India and China: Friend, Enemy, Rival, Investor
DEALINGS between India and China are stunted in many ways. Rich cultural links once existed long ago, from the study of eclipses to Buddhist chanting, but hardly anyone remembers that today, laments Amartya Sen, a Nobel-prize-winning economist. After a love-in during the 1950s, China thumped India in a border war in 1962, and the two have continued to growl over their high-altitude frontier since. Indians envy China’s economic rise, but console themselves by pointing out that it is no democracy.
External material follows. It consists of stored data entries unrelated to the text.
First-principles data

Crystal; Space group; System; Method; Result
ZrHfN₂; #59; -2.25% uniaxial strain along [010]; GGA-PBE; "first-shell Zr bond distance (max.) 2.300 Å; mean transverse strain ε_trans 0.427 %"
Zr₂HfTaGe₄; #47; +1% biaxial strain in the (010) plane; GGA-PBE; "first-shell Zr bond distance (max.) 2.773 Å; perpendicular strain ε⊥ along the (010) normal -0.815 %"
ZrTiO₄ (zirconium titanate); #65; -1.5% uniaxial strain along [001]; LDA; "first-shell Zr bond distance (max.) 2.093 Å; mean transverse strain ε_trans 0.508 %"
HfZrO₄ (HZO); #11; -1.6% biaxial strain in the (001) plane; GGA-PBEsol; "first-shell Zr bond distance (max.) 2.097 Å; perpendicular strain ε⊥ along the (001) normal 1.291 %"
ZrTiSe₄; #10; -1.5% biaxial strain in the (100) plane; PBE+D3(BJ); "first-shell Zr bond distance (max.) 2.653 Å; perpendicular strain ε⊥ along the (100) normal 0.752 %"
Zr2NiZnAl2; C2/m; -2% biaxial strain in the (001) plane; GGA-PBEsol; "first-shell Zr bond distance (max.) 3.423 Å; perpendicular strain ε⊥ along the (001) normal 1.899 %"
Zr₂HfTiO₈; #71; +0.8% biaxial strain in the (001) plane; GGA-PBEsol; "first-shell Zr bond distance (max.) 2.104 Å; perpendicular strain ε⊥ along the (001) normal -0.284 %"
Zr2TaTiSi4; Pm; +3% uniaxial strain along [100]; GGA-PBEsol; "first-shell Zr bond distance (max.) 2.938 Å; mean transverse strain ε_trans -0.700 %"
Cr2HfZrN4; Cmmm; -3% biaxial strain in the (001) plane; GGA-PBE; "first-shell Zr bond distance (max.) 2.218 Å; perpendicular strain ε⊥ along the (001) normal 1.770 %"
HfZrAs₄; #31; -3% biaxial strain in the (100) plane; LDA; "first-shell Zr bond distance (max.) 2.846 Å; perpendicular strain ε⊥ along the (100) normal 2.623 %"
PbZrO₃ (lead zirconate); #38; -1.6% biaxial strain in the (010) plane; r²SCAN; "first-shell Zr bond distance (max.) 2.213 Å; perpendicular strain ε⊥ along the (010) normal 1.247 %"
ZrW2MoN4; P2/m; -3% biaxial strain in the (001) plane; GGA-PBEsol; "first-shell Zr bond distance (max.) 2.229 Å; perpendicular strain ε⊥ along the (001) normal 1.587 %"
HfZrSi₂O₈; #21; -; GGA-PBE; first-shell Zr bond distance (max.) 2.188 Å
ZrP₂S₆; #43; -2.4% biaxial strain in the (100) plane; GGA-PBEsol; "first-shell Zr bond distance (max.) 2.558 Å; perpendicular strain ε⊥ along the (100) normal 3.307 %"
ferroelectric orthorhombic zirconia; -; -2% biaxial strain in the (001) plane; GGA-PBEsol; "first-shell Zr bond distance (max.) 2.223 Å; perpendicular strain ε⊥ along the (001) normal 1.420 %"
Zr₂WMoN₄; #8; -1% biaxial strain in the (001) plane; r²SCAN; "first-shell Zr bond distance (max.) 2.311 Å; perpendicular strain ε⊥ along the (001) normal 0.666 %"
HfZr₂TiSi₄; #6; -2% biaxial strain in the (001) plane; r²SCAN; "first-shell Zr bond distance (max.) 2.935 Å; perpendicular strain ε⊥ along the (001) normal 1.053 %"
Hf₃ZrO₈; #38; +2% uniaxial strain along [001]; r²SCAN; "first-shell Zr bond distance (max.) 2.065 Å; mean transverse strain ε_trans -0.197 %"
ZrSi₂ (zirconium disilicide); #70; -3% biaxial strain in the (001) plane; GGA-PBEsol; "first-shell Zr bond distance (max.) 2.860 Å; perpendicular strain ε⊥ along the (001) normal 0.829 %"
Zr₂Se₃Te; #8; -0.5% biaxial strain in the (100) plane; r²SCAN+D3(BJ); "first-shell Zr bond distance (max.) 2.903 Å; perpendicular strain ε⊥ along the (100) normal 0.232 %"
HfZr₄TiN₆; #8; -3.6% biaxial strain in the (100) plane; GGA-PBE; "first-shell Zr bond distance (max.) 2.392 Å; perpendicular strain ε⊥ along the (100) normal 3.409 %"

hybrid DFT (HSE06) predicts that a Si dangling bond (backed by three Si, a model of the Pb1 centre) with added F near the interface of nitrided SiO₂/Si(001) system (located in Si, interface 2 at a distance of 0.6 Å) (remark: one site in one model; the site was built around H, so may be tight; a lower structure may be missing; not checked against measurements) has an energy released on trapping interstitial fluorine from 8.7 Å inside the silicon (positive if bound, Fermi energy at the silicon valence band top) of 2.56 eV, a fluorine binding energy relative to its interstitial position 8.7 Å into the silicon (Fermi energy at the centre of the Si band gap, positive if favourable) of 3.12 eV and a binding energy EB in the n-type limit (EF at the Si CBM, reference: F interstitial 8.7 Å into the Si, positive means bound) of 2.85 eV.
DFT results

Calculations on trigonal Li3AgAu2At6 (P31m) with HISS+SOC (remark: doubtful: it includes the strain energy of another functional's geometry) yield an energy of mixing from LiAgAt2 and LiAuAt2 in the P3m1 structure of 0.618 meV/atom.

Calculated properties

GGA-PBE gives tin selenide [F-43m, #216] a volume of 39 A^3/atom. In the lab, SnSe (Fm-3m) shows a volume of 27.27 Å³/atom (diffraction). PET-OMat-S (machine-learned potential) gives Mg2LaGe2 [P-3m1, #164] a volume of 25 A^3/atom. r²SCAN predicts that RuIrNiSi6 [I4mm] (at 4.5 GPa) has a volume of 14 A^3/atom. CHGNet 0.3.0 (machine-learned potential) gives Ga8P3As5 [P2] (-2.25% uniaxial strain along [100]) a volume of 22 A^3/atom.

Aside from stiff displays of fraternity at summits, most recently the G20 bash in Mexico on June 18th-19th, China seems not to think much about India at all. Investment flows are negligible. There are still no direct flights between Beijing or Shanghai and Mumbai, India’s commercial hub.
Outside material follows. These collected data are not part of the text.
Crystal  Case  Functional  Remark  Result
amorphous 2:1:2 indium-gallium-zinc oxide  H atom (neighbours Zn at 1.86 Å (which has 3 O), In at 1.93 Å (5 O), In at 2.23 Å (5 O); nearest O at 2.35 and 2.56 Å) at an O vacancy holding one H (charge 0; as H on metal; the missing O was bonded to 2 In and 2 Zn; nearest metals Zn at 1.9 Å, In at 2.1 Å, In at 2.3 Å, Zn at 2.4 Å and Ga at 2.7 Å)  r²SCAN  a learned potential made the glass; it may ionize in a larger cell; this form is never the stable one in HSE06  s-projected atomic spin population (PAW sphere) -0.001 electrons
InGaZnO₄ with an amorphous structure  In atom (neighbours O at 2.07, 2.12, 2.19, 2.23 and 2.35 Å; H at 1.91 Å; nearest metal Zn at 2.96 Å; 1.91 Å from the defect) at interstitial H (charge 0; as H on metal; nearest metals Zn at 1.7 Å, In at 1.9 Å, Ga at 2.8 Å, Zn at 2.8 Å and In at 2.9 Å)  HSE06 on r2SCAN geometries  a learned potential made the glass; the structure isn't a minimum in HSE06; this form is never the stable one in HSE06  s-projected atomic spin population (PAW sphere) -0.004 electrons; on-site p spin magnetisation within the PAW radius 0.005 electrons; d-projected spin population within the atomic PAW sphere 0.026 electrons
amorphous 10:1:1 indium-gallium-zinc oxide  In atom (neighbours O at 2.04, 2.05 and 2.09 Å; nearest metal Ga at 3.31 Å; 1.66 Å from the defect) with the most spin in its sphere at an O vacancy (charge +1; the missing O was bonded to 3 In; nearest metals In at 1.7 Å, In at 2.2 Å, In at 2.3 Å, In at 3.2 Å and In at 3.6 Å)  r²SCAN  a learned potential made the glass; this form is never the stable one in HSE06  s-projected atomic spin population (PAW sphere) 0.110 electrons; on-site p spin magnetisation within the PAW radius 0.097 electrons; d-projected spin population within the atomic PAW sphere 0.002 electrons
amorphous 1:1:4 indium-gallium-zinc oxide  O atom (neighbours Zn at 1.97 Å (which has 5 O), In at 2.09 Å (5 O), Zn at 2.10 Å (5 O), In at 2.22 Å (5 O); 2.57 Å from the defect) at interstitial H (charge 0; as H on metal; nearest metals Zn at 1.7 Å, In at 2.0 Å, Zn at 2.7 Å, In at 2.8 Å and Zn at 3.2 Å)  HSE06 on r2SCAN geometries  a learned potential made the glass; the structure isn't a minimum in HSE06; this form is never the stable one in HSE06  s-projected atomic spin population (PAW sphere) 0.002 electrons; on-site p spin magnetisation within the PAW radius 0.105 electrons
amorphous In-Zn-O with In:Zn = 1:3  In atom (neighbours O at 2.16, 2.18, 2.19, 2.20, 2.24 and 2.45 Å; nearest metal Zn at 2.96 Å; 4.02 Å from the defect) at an O vacancy (charge +1; the missing O was bonded to 1 In and 3 Zn; nearest metals Zn at 1.6 Å, In at 2.1 Å, Zn at 2.1 Å, Zn at 2.5 Å and Zn at 3.1 Å)  r²SCAN  a learned potential made the glass; it may ionize in a larger cell; this form is never the stable one in HSE06  s-projected atomic spin population (PAW sphere) 0.004 electrons; on-site p spin magnetisation within the PAW radius 0.000 electrons; d-projected spin population within the atomic PAW sphere 0.000 electrons
amorphous 1:1:2 indium-gallium-zinc oxide  O atom (neighbours Zn at 1.99 Å (which has 5 O), In at 2.15 Å (6 O), In at 2.16 Å (5 O); 3.19 Å from the defect) at an O vacancy holding one H (charge 0; as H on metal; the missing O was bonded to 1 In, 1 Ga and 2 Zn; nearest metals In at 2.0 Å, In at 2.0 Å, Zn at 2.1 Å, Ga at 2.6 Å and Zn at 3.3 Å)  r²SCAN  a learned potential made the glass; it may ionize in a larger cell; this form is never the stable one in HSE06  s-projected atomic spin population (PAW sphere) 0.005 electrons; on-site p spin magnetisation within the PAW radius 0.035 electrons
amorphous 2:3:1 indium-gallium-zinc oxide  Ga atom (neighbours O at 1.83, 1.85 and 1.93 Å; nearest metal Ga at 2.89 Å; 1.81 Å from the defect) with the most spin in its sphere at an O vacancy holding one H (charge 0; as H on metal; the missing O was bonded to 1 In and 2 Ga; nearest metals Ga at 1.8 Å, Ga at 1.9 Å, In at 2.2 Å, Ga at 3.5 Å and Ga at 3.8 Å)  LAK on r2SCAN geometries  a learned potential made the glass; this form is never the stable one in HSE06  s-projected atomic spin population (PAW sphere) 0.077 electrons; on-site p spin magnetisation within the PAW radius 0.086 electrons; d-projected spin population within the atomic PAW sphere 0.008 electrons
amorphous Ga-Zn-O with Ga:Zn = 2:1  O atom (neighbours Ga at 1.88 Å (which has 3 O), Ga at 1.89 Å (4 O), Zn at 2.09 Å (4 O); 3.22 Å from the defect) at an O vacancy (charge +1; the missing O was bonded to 2 Ga and 1 Zn; nearest metals Ga at 1.9 Å, Zn at 2.3 Å, Ga at 2.4 Å, Ga at 2.9 Å and Ga at 3.3 Å)  r²SCAN  a learned potential made the glass; this form is never the stable one in HSE06  s-projected atomic spin population (PAW sphere) 0.003 electrons; on-site p spin magnetisation within the PAW radius 0.051 electrons
amorphous In-Zn-O with In:Zn = 1:2  O atom (neighbours Zn at 2.03 Å (which has 5 O), In at 2.15 Å (6 O), Zn at 2.17 Å (5 O), In at 2.20 Å (5 O); 2.46 Å from the defect) at interstitial H (charge 0; as H on metal; nearest metals Zn at 2.2 Å, In at 2.5 Å, In at 2.6 Å, In at 2.9 Å and Zn at 3.0 Å)  HSE06 on r2SCAN geometries  a learned potential made the glass; the structure isn't a minimum in HSE06; this form is never the stable one in HSE06  s-projected atomic spin population (PAW sphere) 0.002 electrons; on-site p spin magnetisation within the PAW radius 0.068 electrons
amorphous In-Ga-Zn oxide (In:Ga:Zn = 1:2:1)  Ga atom (neighbours O at 1.89, 1.90 and 1.93 Å; nearest metal Ga at 2.88 Å; 1.68 Å from the defect) with the most spin in its sphere at an O vacancy (charge +1; the missing O was bonded to 2 Ga and 1 Zn; nearest metals Ga at 1.7 Å, Zn at 2.0 Å, Ga at 2.6 Å, Zn at 3.4 Å and Ga at 3.5 Å)  HSE06 on r2SCAN geometries  a learned potential made the glass; this form is never the stable one in HSE06  s-projected atomic spin population (PAW sphere) 0.179 electrons; on-site p spin magnetisation within the PAW radius 0.134 electrons; d-projected spin population within the atomic PAW sphere 0.003 electrons
amorphous 1:4:1 indium-gallium-zinc oxide  O atom (neighbours Zn at 1.89 Å (which has 4 O), Ga at 2.03 Å (5 O), Ga at 2.29 Å (5 O); H at 0.995 Å; 1.0 Å from the defect) at interstitial H (charge 0; as a hydroxyl; nearest metals Ga at 2.1 Å, Ga at 2.4 Å, Zn at 2.4 Å, Ga at 2.6 Å and Ga at 3.3 Å)  HSE06 on r2SCAN geometries  a learned potential made the glass; it may ionize in a larger cell; this form is never the stable one in HSE06  s-projected atomic spin population (PAW sphere) 0.009 electrons; on-site p spin magnetisation within the PAW radius 0.057 electrons
amorphous Ga2O3  Ga atom (neighbours O at 1.90, 1.94, 1.95, 1.97, 1.99 and 2.21 Å; nearest metal Ga at 2.94 Å; 4.88 Å from the defect) at an O vacancy (charge +1; the missing O was bonded to 3 Ga; nearest metals Ga at 1.9 Å, Ga at 2.0 Å, Ga at 2.2 Å, Ga at 3.1 Å and Ga at 3.3 Å)  r²SCAN  a learned potential made the glass; this form is never the stable one in HSE06  s-projected atomic spin population (PAW sphere) 0.003 electrons; on-site p spin magnetisation within the PAW radius 0.002 electrons; d-projected spin population within the atomic PAW sphere 0.001 electrons
amorphous Ga-Zn oxide (Ga:Zn = 1:1)  Ga atom (neighbours O at 1.78, 1.84 and 1.87 Å; nearest metal Zn at 2.71 Å; 1.93 Å from the defect) with the most spin in its sphere at an O vacancy holding two H (charge +1; as H2; the missing O was bonded to 2 Ga and 2 Zn; nearest metals Ga at 1.9 Å, Zn at 2.4 Å, Zn at 3.0 Å, Zn at 3.0 Å and Ga at 3.1 Å)  HSE06 on r2SCAN geometries  a learned potential made the glass; this form is never the stable one in HSE06  s-projected atomic spin population (PAW sphere) 0.073 electrons; on-site p spin magnetisation within the PAW radius 0.084 electrons; d-projected spin population within the atomic PAW sphere 0.016 electrons
amorphous 1:3:2 indium-gallium-zinc oxide  O atom (neighbours Ga at 1.84 Å (which has 4 O), Ga at 1.88 Å (3 O), Zn at 2.00 Å (4 O); 2.92 Å from the defect) at an O vacancy (charge +1; the missing O was bonded to 2 Ga and 2 Zn; nearest metals Zn at 1.6 Å, Ga at 1.8 Å, Ga at 2.3 Å, Zn at 2.4 Å and Ga at 3.4 Å)  r²SCAN  a learned potential made the glass; this form is never the stable one in HSE06  s-projected atomic spin population (PAW sphere) 0.006 electrons; on-site p spin magnetisation within the PAW radius 0.052 electrons
amorphous In-Zn-O with In:Zn = 5:1  H atom (neighbours Zn at 1.72 Å (which has 3 O), In at 2.10 Å (5 O); nearest O at 2.60 and 2.63 Å; H at 1.74 Å) with the most spin in its sphere at an O vacancy holding two H (charge +1; as two H on metals; the missing O was bonded to 4 In and 1 Zn; nearest metals Zn at 1.9 Å, In at 2.4 Å, In at 2.6 Å, In at 2.8 Å and In at 2.8 Å)  r²SCAN  a learned potential made the glass; the structure isn't a minimum in HSE06; this form is never the stable one in HSE06  s-projected atomic spin population (PAW sphere) 0.157 electrons
amorphous 1:3:6 indium-gallium-zinc oxide  O atom (neighbours Ga at 1.84 Å (which has 4 O), Ga at 1.84 Å (4 O), Zn at 1.96 Å (3 O); 3.66 Å from the defect) at an O vacancy holding one H (charge 0; as H on metal; the missing O was bonded to 4 Zn; nearest metals Zn at 2.0 Å, Zn at 2.0 Å, Zn at 2.0 Å, Zn at 2.2 Å and Zn at 3.2 Å)  LAK on r2SCAN geometries  a learned potential made the glass; it may ionize in a larger cell; this form is never the stable one in HSE06  s-projected atomic spin population (PAW sphere) 0.005 electrons; on-site p spin magnetisation within the PAW radius 0.035 electrons
amorphous In-Ga-Zn oxide (In:Ga:Zn = 2:1:3)  Zn atom (neighbours O at 1.89, 1.94 and 1.96 Å; nearest metal In at 2.97 Å; 1.82 Å from the defect) at an O vacancy (charge +1; the missing O was bonded to 2 In and 2 Zn; nearest metals In at 1.8 Å, Zn at 1.8 Å, Zn at 2.4 Å, In at 2.4 Å and Zn at 3.7 Å)  LAK on r2SCAN geometries  a learned potential made the glass; it may ionize in a larger cell; this form is never the stable one in HSE06  s-projected atomic spin population (PAW sphere) 0.015 electrons; on-site p spin magnetisation within the PAW radius 0.033 electrons; d-projected spin population within the atomic PAW sphere 0.018 electrons
amorphous Ga-Zn oxide (Ga:Zn = 5:1)  Ga atom (neighbours O at 1.83, 1.85 and 1.92 Å; nearest metal Ga at 2.79 Å; 1.84 Å from the defect) with the most spin in its sphere at an O vacancy holding one H (charge 0; as H on metal; the missing O was bonded to 2 Ga and 1 Zn; nearest metals Ga at 1.6 Å, Ga at 1.8 Å, Zn at 2.2 Å, Ga at 2.9 Å and Ga at 3.1 Å)  LAK on r2SCAN geometries  a learned potential made the glass; it may ionize in a larger cell; this form is never the stable one in HSE06  s-projected atomic spin population (PAW sphere) 0.160 electrons; on-site p spin magnetisation within the PAW radius 0.118 electrons; d-projected spin population within the atomic PAW sphere 0.005 electrons
amorphous Ga-Zn-O with Ga:Zn = 1:5  O atom (neighbours Zn at 1.94 Å (which has 3 O), Zn at 1.98 Å (4 O), Zn at 2.01 Å (4 O), Zn at 2.04 Å (4 O); 2.43 Å from the defect) at an O vacancy holding two H (charge +1; as two H on metals; the missing O was bonded to 2 Ga and 1 Zn; nearest metals Ga at 1.7 Å, Zn at 1.8 Å, Ga at 2.9 Å, Zn at 3.5 Å and Zn at 3.5 Å)  HSE06 on r2SCAN geometries  a learned potential made the glass; this form is never the stable one in HSE06  s-projected atomic spin population (PAW sphere) 0.006 electrons; on-site p spin magnetisation within the PAW radius 0.107 electrons
amorphous In-Zn oxide (In:Zn = 1:5)  In atom (neighbours O at 2.13, 2.13, 2.14 and 2.24 Å; nearest metal Zn at 2.81 Å; 2.28 Å from the defect) with the most spin in its sphere at an O vacancy holding one H (charge 0; as H on metal; the missing O was bonded to 2 In and 1 Zn; nearest metals In at 2.3 Å, Zn at 2.5 Å, Zn at 2.6 Å, In at 2.7 Å and In at 2.8 Å)  LAK on r2SCAN geometries  a learned potential made the glass; the structure isn't a minimum in HSE06; this form is never the stable one in HSE06  s-projected atomic spin population (PAW sphere) 0.085 electrons; on-site p spin magnetisation within the PAW radius 0.100 electrons; d-projected spin population within the atomic PAW sphere 0.006 electrons
amorphous In-Ga oxide (In:Ga = 3:1)  In atom (neighbours O at 2.11, 2.19, 2.20, 2.22 and 2.40 Å; nearest metal In at 3.06 Å; 2.1 Å from the defect) with the most spin in its sphere at an O vacancy (charge +1; the missing O was bonded to 3 In and 1 Ga; nearest metals In at 2.1 Å, In at 2.1 Å, Ga at 2.4 Å, In at 2.6 Å and In at 3.6 Å)  HSE06 on r2SCAN geometries  a learned potential made the glass; it may ionize in a larger cell; this form is never the stable one in HSE06  s-projected atomic spin population (PAW sphere) 0.086 electrons; on-site p spin magnetisation within the PAW radius 0.051 electrons; d-projected spin population within the atomic PAW sphere 0.009 electrons
amorphous 3:1:2 indium-gallium-zinc oxide  O atom (neighbours Ga at 1.94 Å (which has 6 O), Zn at 1.99 Å (5 O), In at 2.05 Å (3 O), Zn at 2.33 Å (5 O); 3.69 Å from the defect) at an O vacancy (charge +1; the missing O was bonded to 1 In, 2 Ga and 1 Zn; nearest metals In at 1.8 Å, Ga at 2.1 Å, Zn at 2.1 Å, Ga at 2.2 Å and In at 3.8 Å)  HSE06 on r2SCAN geometries  a learned potential made the glass; it may ionize in a larger cell; this form is never the stable one in HSE06  s-projected atomic spin population (PAW sphere) 0.004 electrons; on-site p spin magnetisation within the PAW radius 0.036 electrons
amorphous In-Ga oxide (In:Ga = 1:5)  In atom (neighbours O at 2.05, 2.14, 2.14, 2.15, 2.44 and 2.54 Å; nearest metal Ga at 2.94 Å; 4.66 Å from the defect) at an O vacancy (charge +1; the missing O was bonded to 3 Ga; nearest metals Ga at 1.8 Å, Ga at 2.2 Å, Ga at 2.2 Å, Ga at 2.7 Å and Ga at 3.4 Å)  LAK on r2SCAN geometries  a learned potential made the glass; this form is never the stable one in HSE06  s-projected atomic spin population (PAW sphere) 0.004 electrons; on-site p spin magnetisation within the PAW radius 0.003 electrons; d-projected spin population within the atomic PAW sphere 0.002 electrons
amorphous Ga-Zn-O with Ga:Zn = 1:2  O atom (neighbours Zn at 1.94 Å (which has 4 O), Zn at 1.99 Å (4 O), Zn at 2.02 Å (4 O), Zn at 2.06 Å (5 O); 2.35 Å from the defect) at interstitial H (charge 0; as H on metal; nearest metals Zn at 1.7 Å, Zn at 1.8 Å, Zn at 1.9 Å, Zn at 2.8 Å and Zn at 3.5 Å)  HSE06 on r2SCAN geometries  a learned potential made the glass; the structure isn't a minimum in HSE06; this form is never the stable one in HSE06  s-projected atomic spin population (PAW sphere) 0.007 electrons; on-site p spin magnetisation within the PAW radius 0.135 electrons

And yet a huge shift has taken place in the make-up of Indian trade. When India began to liberalise its economy in 1991, the West still dominated the world economy, and it was to the West that India turned for trade. China’s rise has now changed everything—for India, too. China is now its third-largest trading partner in goods, and the biggest if you include Hong Kong. For China’s East Asian neighbours a dominant trade with China is a given, but Indians are still trying to digest the development.
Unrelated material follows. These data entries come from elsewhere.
Ir2Pd2GeSi (P3m1) / DFT (PBE) / cell volume per atom 15.2 Å3/atom
hexagonal TaMoCo₆ (P6̄m2, No. 187), under an applied pressure of 2.5 GPa / DFT (PBEsol) / cell volume per atom 11.2 Å3/atom
cubic TaAg₃ (Pm3̄m, No. 221), -3% axial strain in the [111] direction / PET-OMat-S (machine-learned potential) / strain energy per atom 4.869 meV/atom / σ_uniaxial (tensile > 0) -2.599 GPa
tetragonal Ga₂AlSb₃ (I4̄m2, No. 119) / PW91 / bulk modulus K 46 GPa
monoclinic W₂Mo₂BP (P2₁, No. 4) / optB86b-vdW (remark: doubtful: it includes the strain energy of another functional's geometry) / formation energy per atom -0.10 eV/atom
orthorhombic TiTaGe₂Si₂ (F222, No. 22), shear strain of +4.5% between the [010] and [001] directions / DFT (r2SCAN) / ⟨d_NN⟩ 2.559 angstrom / minimum first-shell coordination distance d_min of Ge 2.538 angstrom / distance from Ge to its farthest first-shell neighbor 2.877 angstrom
cubic KPdIn (F4̄3m, No. 216) / MS2 / density of states within about 0.2 eV of the Fermi energy 0.535 states/eV per atom
marcasite-type FeSe₂ (Pnnm, No. 58), -1.5% axial strain in the [001] direction / DFT (PBE) (remark: doubtful) / cell parameter a 4.836 angstrom / unit-cell parameter b 5.796 angstrom / lattice parameter c 3.552 angstrom / mass density 7.132 g/cm3 / ⟨d_NN⟩ 2.371 angstrom / minimum first-shell coordination distance d_min of Fe 2.371 angstrom; vs measured: FeSe2 (Pnnm): a = 4.801, b = 5.787, c = 3.586 Å (single crystal, on the paper's own axes); unstrained FeSe2 (ferroselite, Pnnm): density 7.07 g/cm³ (calculated from unit cell, X-ray density)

First-principles data

DFT-r2SCAN run on hexagonal Ti5MnSn3 in P63/mcm, No. 193 finished: DOS at EF = 0.82 per eV per atom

Computed values

PET-OMAD-S+D3(BJ) (machine-learned potential) predicts that OsO2F4 (P61) (+1% biaxial strain in the (0001) plane) (remark: without LO-TO splitting) has a highest phonon wavenumber at q = 0 (without LO–TO splitting) of 1006 cm-1.

HSE predicts that CaCo2Sn2 (I4/mmm) (remark: without LO-TO splitting) has a highest phonon wavenumber at q = 0 (without LO–TO splitting) of 268 cm-1.

LDA predicts that CsNa5As2 (Immm) (remark: without LO-TO splitting) has a highest phonon wavenumber at q = 0 (without LO–TO splitting) of 253 cm-1.

PET-OMat-S (machine-learned potential) gives YPt2Ge2 (#129) (remark: without LO-TO splitting) a highest phonon wavenumber at q = 0 (without LO–TO splitting) of 255 cm-1.

PET-OMat-S (machine-learned potential) gives HfFe6Ge4Si2 (P6/mmm) (remark: without LO-TO splitting) a highest phonon wavenumber at q = 0 (without LO–TO splitting) of 420 cm-1.

r²SCAN gives Rb2MgHgF6 (#225) (remark: without LO-TO splitting) a highest phonon wavenumber at q = 0 (without LO–TO splitting) of 502 cm-1.

PET-OMat-S (machine-learned potential) gives HfTiW2C3 (#8) (remark: without LO-TO splitting) a highest phonon wavenumber at q = 0 (without LO–TO splitting) of 722 cm-1.

GGA-PBEsol predicts that AlIn2N3 (#36) (remark: without LO-TO splitting) has a highest phonon wavenumber at q = 0 (without LO–TO splitting) of 683 cm-1.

Rising trade with China has been good for India. It mainly imports Chinese capital goods, with firms benefiting from cheap and decent gear. The giant Reliance Group has bought kit for power stations and telecoms networks—partly paid for with competitive Chinese loans. Chinese firms have often strived to win such business. Pan Song of Shanghai Electric, which makes power equipment for Reliance, among others, recounts years of hard slog in India.